Mixture-of-Experts (MoE) architectures decompose prediction tasks into specialized expert sub-networks selected by a gating mechanism. This letter adopts a communication-theoretic view of MoE gating, modeling the gate as a stochastic channel operating under a finite information rate. Within an information-theoretic learning framework, we specialize a mutual-information generalization bound and develop a rate-distortion characterization $D(R_g)$ of finite-rate gating, where $R_g:=I(X; T)$, yielding (under a standard empirical rate-distortion optimality condition) $\mathbb{E}[R(W)] \le D(R_g)+δ_m+\sqrt{(2/m)\, I(S; W)}$. The analysis yields capacity-aware limits for communication-constrained MoE systems, and numerical simulations on synthetic multi-expert models empirically confirm the predicted trade-offs between gating rate, expressivity, and generalization.

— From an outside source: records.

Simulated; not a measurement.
{"formula": "YPtSn", "space_group": "P-62m", "property": "electron–phonon coupling and superconductivity", "method": {"name": "Harmonic phonons and their coupling to the electrons by linear response in r²SCAN, without spin–orbit coupling, and then the isotropic Eliashberg equations, with an assumed μ* of 0.13, the conventional value (arXiv:cond-mat/9604124), which we take at the phonons' root mean square energy", "program": "dft", "known_error": "In our tests on 39 superconductors it gave 0.3 to 5.5 times the measured transition temperature, and typically 1.3 times, on 20 its λ was typically 1.5 times the value inferred from experiment, and a few metals that hardly superconduct, or don't, got transitions of up to 12 K."}, "notes": ["The mesh of phonons stands for a supercell 12 Å wide. The electrons' smearing of 0.4 eV, with which the phonons were calculated, can hide a weak charge-density wave. For the sums over the Fermi surface, the phonons and their coupling were interpolated onto a much denser mesh.", "Spin–orbit coupling is left out, which may matter with Pt.", "A transition temperature of zero means that none was found down to 0.1 K."], "values": {"electron_phonon_coupling_lambda": 0.2, "lambda_by_the_element_that_moves": {"Y": 0.05, "Pt": 0.1, "Sn": 0.05}, "three_lowest_branches_share_of_lambda_percent": 36, "most_strongly_coupled_share_of_the_zone_that_gives_half_of_lambda_percent": 33, "superconducting_temperature_K": 0.0, "superconducting_temperature_at_other_mu_star_K": {"0.10": 0, "0.16": 0}, "superconducting_temperature_anisotropic_K": 0.0, "sommerfeld_coefficient_with_phonon_enhancement_mJ_per_K2_per_mol_of_formula_units": 2.5, "states_of_both_spins_at_fermi_level_per_eV_per_atom": 0.3, "plasma_energy_eV": 2.9, "root_mean_square_fermi_speed_1e6_m_per_s": 0.49, "coupling_weighted_logarithmic_mean_phonon_energy_meV": 11, "coupling_weighted_root_mean_square_phonon_energy_meV": 13, "lambda_times_mean_square_phonon_energy_meV2": 34, "phonon_energy_below_which_half_of_lambda_lies_meV": 10, "highest_phonon_energy_meV": 24}, "structure": {"cell": {"a": 7.483, "c": 4.017}, "sites": [["Y", "3f", 0.4052, 0, 0], ["Pt", "1a", 0, 0, 0], ["Pt", "2d", "1/3", "2/3", 0.5], ["Sn", "3g", 0.7413, 0, 0.5]], "relaxed_in": "r²SCAN", "starting_structure": "a calculated one from the Open Quantum Materials Database"}, "ground_state": {"method": "r²SCAN", "program": "dft", "energy_above_hull_meV_per_atom": 0, "magnetic_order": "none"}, "notes_on_the_results": {"notes": ["With an eighth of the points on the mesh for the Fermi surface, λ comes out 2% higher. The full mesh's density of states is within 3% of the converged one. The phonons' own mesh wasn't refined. At q = (0, 0, 0.5) and q = (0.5, 0, 0.5) in the reciprocal axes of the cell that is given, where a distortion would double the primitive cell, the phonons are merely interpolated, so an instability there could be missed."]}, "run_times": {"this_property": ["r²SCAN single point, 2 runs (9 atoms): 8 s (54 k-points) and 21 s (588 k-points) on 4 vCPUs (AMD EPYC).", "r²SCAN relaxation (9 atoms, 225 k-points, 2 steps): 16 s on 4 vCPUs (AMD EPYC).", "r²SCAN DFPT electron–phonon coupling with its ground state, Boltzmann resistivity and Eliashberg equations (9 atoms, 324 k-points, 12-point q-mesh, 6,144-point fine k- and q-mesh): 14 min on 60 vCPUs (Intel Xeon).", "Together these used 14 vCPU-hours."]}}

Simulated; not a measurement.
{"formula": "InAl3P4", "space_group": "P-43m", "property": "band gap", "method": {"name": "HSE06, without phonons or spin–orbit coupling, but for the values that name the coupling", "program": "dft", "known_error": "In our tests on 150 semiconductors to which it gave 1 to 4 eV, HSE06 missed the measured gap by 0.3 eV on average, and was up to about 1 eV too narrow in ionic ones."}, "structure": {"cell": {"a": 5.58}, "sites": [["In", "1a", 0, 0, 0], ["Al", "3c", 0, 0.5, 0.5], ["P", "4e", 0.261, 0.261, 0.261]], "relaxed_in": "r²SCAN", "starting_structure": "an ordered model of a disordered alloy, made by putting other elements into a structure from the Materials Project or the Crystallography Open Database and relaxing it with the learned potential PET-OMat"}, "values": {"band_gap_eV": 2.41, "gap_type": "direct", "valence_top_at": "Γ", "conduction_bottom_at": "Γ", "least_direct_gap_eV": 2.41, "band_gap_with_spin_orbit_eV": 2.38}, "ground_state": {"method": "r²SCAN", "program": "dft", "energy_above_hull_meV_per_atom": 12, "band_gap_eV": 2.05, "magnetic_order": "none"}, "notes_on_the_results": {"notes": ["The gap with spin–orbit coupling is HSE06's, less the 0.03 eV that the coupling takes from the gap in r²SCAN on this structure."]}, "run_times": {"this_property": ["HSE06 single point (8 atoms, 54 k-points): 7 s on 16 vCPUs (AMD EPYC).", "r²SCAN+SOC single point with band energies (8 atoms, 54 k-points, with a search for the band edges over many further k-points): 11 s on 16 vCPUs (AMD EPYC).", "Together these used 4.8 vCPU-minutes.", "Of these, the runs added for a study of the band edges with spin–orbit coupling (methods run: r²SCAN+SOC) used 2.9 vCPU-minutes.", "A calculation may also rest on runs that weren't added for it."]}}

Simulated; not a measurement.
{"formula": "Al2O3", "space_group": "R-3c", "property": "the elastic constants, and the bulk, shear and Young's moduli, in a hybrid", "method": {"name": "small strains in a hybrid, starting from the crystal as relaxed in B3LYP", "program": "dft", "run_in": "B3LYP", "as_run": ["The DFT code strained the relaxed crystal in B3LYP. Its stresses are corrected for a coarse k-mesh by runs of r²SCAN."], "in_general": "The crystal is strained slightly along each independent direction, in the hybrid that relaxed it and its own magnetic order. Each cell's atoms are relaxed on a coarse k-mesh, and r²SCAN's change of stress on a fine one corrects for that, except in a magnetic or correlated insulator, or where a strain nearly closes r²SCAN's gap. The moduli are Hill's means at 0 K. The DFT code relaxes the crystal and each strained cell's atoms, and gives the stresses. Our own scripts combine them and fit the constants."}, "notes": ["The DFT code strained the relaxed crystal in B3LYP. Its stresses are corrected for a coarse k-mesh by runs of r²SCAN."], "structure": {"cell": {"a": 4.779, "c": 13.061}, "sites": [["Al", "12c", 0, 0, 0.1478], ["O", "18e", 0.3064, 0, 0.25]], "relaxed_in": "B3LYP", "starting_structure": "a measured one from the Crystallography Open Database"}, "values": {"bulk_modulus_in_GPa": 248, "shear_modulus_in_GPa": 156, "Young's_modulus_in_GPa": 387}, "notes_on_the_results": {"notes": ["Elastic constants in GPa (atoms relaxed under strains of about 1%, x along a and y in the plane of a and b): C₁₁ = 486, C₁₂ = 161, C₁₃ = 111, C₃₃ = 494, C₄₄ = 137, C₁₄ = 24.5.", "A polycrystal, by Hill's mean: bulk modulus 248 GPa, shear modulus 156 GPa, Young's modulus 387 GPa, Poisson's ratio 0.24.", "Held at the hybrid's lattice and not its own, and with its atoms relaxed, r²SCAN gives a bulk modulus of 243 GPa and a shear modulus of 159 GPa."]}, "run_times": {"this_calculation": ["r²SCAN relaxation in a fixed cell for the elastic constants (10 atoms, 6×6×6 k-mesh, 5 steps): 12 s on 4 vCPUs (AMD EPYC).", "r²SCAN relaxation in a fixed cell for the elastic constants, 4 runs (10 atoms, 6×6×6 k-mesh, 5 steps): 5 to 6 s each on 16 vCPUs (AMD EPYC), summing to 23 s.", "B3LYP relaxation in a fixed cell for the elastic constants, 4 runs (10 atoms, 50 k-points): from 22 s (4 steps) to 65 s (3 steps) on 16 vCPUs, summing to 2.5 min.", "r²SCAN single point for the elastic constants, 8 runs (10 atoms): from 2 s (50 k-points) to 5 s (6×6×6 k-mesh) on 4 vCPUs (AMD EPYC), summing to 27 s.", "Together these used 49 vCPU-minutes."]}}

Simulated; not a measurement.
{"formula": "Sc2HfRh3Si3", "space_group": "Amm2", "property": "electric field gradients and quadrupole couplings", "method": {"name": "r²SCAN", "program": "dft", "known_error": "In our tests on 74 crystals, 83 quadrupole couplings of various elements lay typically 10% from the measured ones, and within 25% four times in five, though small ones can be far off."}, "notes": ["The gradients are for atoms at rest. Vzz is the tensor's principal value of largest size. A coupling is the size of eQVzz/h, for the isotope's tabulated quadrupole moment Q (Stone, IAEA, INDC(NDS)-0833, 2021). A site's number counts its element's sites in the structure's order.", "Spin–orbit coupling is left out, which can move the gradients at and beside Hf. In our tests it moved some heavy elements' by next to nothing, and Bi's in Bi₂Se₃ by over half."], "values": {"sites": {"Sc": {"Vzz_1e21_V_per_m2": -0.57, "asymmetry": 0.11, "Vzz_axis": "at 65° to its shortest bond (to Si)", "isotope": "45Sc", "quadrupole_coupling_size_MHz": 3.05, "highest_NQR_line_MHz": 0.653}, "Hf": {"Vzz_1e21_V_per_m2": 2.72, "asymmetry": 0.06, "isotope": "177Hf", "quadrupole_coupling_size_MHz": 222, "highest_NQR_line_MHz": 47.5}, "Rh1": {"Vzz_1e21_V_per_m2": -0.45, "asymmetry": 0.71}, "Rh2": {"Vzz_1e21_V_per_m2": 0.8, "asymmetry": 0.51}, "Si1": {"Vzz_1e21_V_per_m2": -1.93, "asymmetry": 0.11}, "Si2": {"Vzz_1e21_V_per_m2": -1.78, "asymmetry": 0.45}}}, "structure": {"cell": {"a": 3.823, "b": 11.282, "c": 6.534}, "sites": [["Sc", "4d", 0, 0.2113, 0], ["Hf", "2a", 0, 0, 0.364], ["Rh", "2b", 0.5, 0, 0.0345], ["Rh", "4e", 0.5, 0.1218, 0.6641], ["Si", "2a", 0, 0, 0.7881], ["Si", "4e", 0.5, 0.1674, 0.2885]], "relaxed_in": "r²SCAN", "starting_structure": "a calculated one from the Open Quantum Materials Database"}, "ground_state": {"method": "r²SCAN", "program": "dft", "energy_above_hull_meV_per_atom": 29, "magnetic_order": "none"}, "notes_on_the_results": {"notes": ["Among the atoms of Sc, Vzz lies along 2 different directions.", "At Hf, Rh1, Rh2, Si1 and Si2, a coarser mesh of k-points may change the gradient by up to a quarter, or by 0.04 × 10²¹ V/m² where it is small."]}, "run_times": {"this_property": ["r²SCAN single point with electric field gradients, 2 runs (9 atoms): 28 s (1,296 k-points) and 40 s (2,816 k-points) on 16 vCPUs (AMD EPYC)."]}}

翻译：专家混合（MoE）架构通过门控机制选择专用专家子网络来分解预测任务。本文从通信理论视角研究MoE门控机制，将门控建模为有限信息速率下的随机信道。在信息论学习框架内，我们推导出互信息泛化界的特例，并建立了有限速率门控的率失真表征 $D(R_g)$，其中 $R_g:=I(X; T)$，在标准经验率失真最优性条件下得到 $\mathbb{E}[R(W)] \le D(R_g)+δ_m+\sqrt{(2/m)\, I(S; W)}$。该分析揭示了通信受限MoE系统的容量感知极限，基于合成多专家模型的数值仿真从经验上证实了门控速率、表达力与泛化能力之间的理论权衡关系。